Verhoeven's Americomania looks at the flip side of the settler colonial scene--that is, he explores the construction of an ideology of available land and shows how it affected political writing and imaginative literature in the age of revolution. The fruit of research that is at once capacious and meticulous, each to a rare degree, this literary history of the revolutionary Atlantic world shows how Jacobin and anti-Jacobin fiction of the late eighteenth century responded to a utopian discourse about America. Encompassing political philosophy, political and legal history, literature, economic history, print history, visual culture, popular culture, migration, demography, and more, Verhoeven's book traces how the fact and figure of American land--both as a material commodity and as a utopian ideal--operated at the center of a British debate over political identity ignited by the French Revolution.

In announcing the joint award, EAL editor Sandra M. Gustafson observed that "both Brickhouse's and Verhoeven's books demonstrate stunning research, creative methods, and compelling narrative arcs. The Unsettlement of America and Americomania will appeal to literary scholars and historians specializing in such fields as early modern and eighteenth-century literature, transatlantic, hemispheric, and colonial and postcolonial studies, and beyond."

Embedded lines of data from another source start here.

Ge 7.353 13.577 18.101
Sc 1.83 16.628 18.245
Sc 7.377 7.649 18.256
Sc 8.331 1.235 18.768
Sc 2.795 10.216 18.769
Ge 5.794 2.645 18.953
Ge 0.267 11.627 18.953
Sc 5.242 0.04 19.492
Sc 7.723 4.49 19.493
Sc 10.265 9.005 19.487
Sc 2.208 13.466 19.501
Sc 0.49 3.48 19.604
Sc 2.284 6.682 19.587
Sc 5.536 12.498 19.594
Sc 7.312 15.691 19.618
Ge 2.496 0.995 20.096
Ge 5.46 6.307 20.106
Ge 9.777 6.302 20.132
Ge 7.525 9.988 20.105
Ge -0.071 15.277 20.119
Ge 4.255 15.292 20.163
Sc 10.005 17.934 20.541
Sc 3.862 3.708 20.563
Sc 5.012 8.982 20.553
Sc 8.896 12.705 20.558
Ge 2.293 8.778 21.107
Ge 3.75 11.414 21.118
Ge 9.26 2.368 21.153
Ge 7.299 17.805 21.15
Sc 6.559 2.223 21.628
Sc 1.055 11.181 21.602
Sc 7.717 7.459 21.687
Sc 2.146 16.452 21.652
Ge 1.775 4.884 22.041
Ge 6.796 13.881 22.045
Ge 4.116 1.136 22.101
Ge 9.163 10.136 22.139
Ge 6.178 4.843 22.16
Ge 0.705 13.827 22.16
Sc 1.346 2.16 22.609
Sc 3.876 6.681 22.602
Sc 6.396 11.137 22.601
Sc 9.251 4.507 22.721
Sc 0.48 7.708 22.714
Sc 8.935 15.602 22.652
Sc 5.495 16.679 22.667
Sc 3.721 13.49 22.77
Ge 5.797 8.54 23.255
Ge 0.248 17.491 23.279
Sc 3.128 10.034 23.476
Sc 8.621 1.052 23.587
Sc 4.138 3.606 24.016
Sc 9.201 12.472 24.029
Ge 5.829 1.299 24.3
Ge 7.087 3.407 24.333
Ge 9.154 6.653 24.323
Ge 0.334 10.163 24.282
Ge 1.526 12.337 24.29
Sc 3.22 0.242 24.512
Ge 3.761 15.648 24.546
Sc 6.541 6.085 24.606
Sc 8.32 9.176 24.597
Sc 1.061 15.032 24.635
Sc 1.262 5.21 24.808
Sc 6.365 14.066 24.815
Ge 10.179 2.892 24.924
Ge 2.397 7.815 24.901
Ge 4.659 11.798 24.917
Ge 7.637 16.683 25.017
Ge 2.014 2.425 25.422
Ge 7.015 11.317 25.448
Ge 4.019 6.039 25.454
Ge 9.11 14.813 25.475
Sc 0.077 0.256 25.686
Sc 4.895 9.027 25.658
Sc 5.342 17.262 25.979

Next year's prize will be awarded to a first book, with monographs published in 2014 and 2015 being eligible. The prize will then alternate between books by established scholars in odd calendar years and first books in even years. The prize is accompanied by a $2,000 cash award. Watch the journal's website for announcements, and contact editor Sandra M. Gustafson (Gustafson.6@nd.edu) with questions.

Early American Literature is published by the University of North Carolina Press. Founded in 1922, UNC Press is the oldest university press in the South and one of the oldest in the United States.